*** PAGE EXTRACT Section Begins ***

Home

Awesome

<!-- markdownlint-disable-file MD033 -->

Multilingual OCR for Swift: using C/C++ libs with iOS (and macOS)

Welcome to our project, Tesseract OCR in your Xcode Project.

We started this project because we really wanted Japanese OCR in an iOS app. Apple's Vision system doesn't support Japanese, so we picked the open-source project Tesseract OCR, and... we started running into issues around building C/C++ libs for iOS (and macOS). We worked through it all, though, and are happy to say "we did it!". And it doesn't have to be hard, it can be easy...

...like, this easy:

  1. git clone or download this repo
  2. cd to the repo
  3. run ./Scripts/Build_All.sh
    1. watch just the right amount of progress messages as you wait for a successful build...
  4. run ./Scripts/test_tesseract.sh to get some language recognition data and test the build
  5. open iOCR/iOS/iOCR-iOS.xcodeproj
  6. run the iOCR target on an iPad Pro 12.9-inch Simulator and see that Chinese, English, and Japanese text are recognized in the app

We always wanted you to be able to do something like this, too!, so we made this, Our Guide to Building and Integrating C/C++ libs in Xcode.

*** PAGE EXTRACT Section Ends ***

-- EXERCISE GOAL --
According to the page on using Tesseract OCR in an Xcode project, which script is run to get some language recognition data and test the build?

*** DATA EXCERPT Section Begins ***

# Machine-learning estimates for real and hypothetical materials (not calculations)

Calculations on rutile-type ruthenium dioxide (100) deposited on rhombohedral MgPdF6(01-12) with ML-r²SCAN+rVV10 with HSE06 band edges (remark: this method failed a lab check) yield an electron barrier of 0.82 eV.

*** DATA EXCERPT Section Ends ***

-- YOUR RESPONSE --
./Scripts/test_tesseract.sh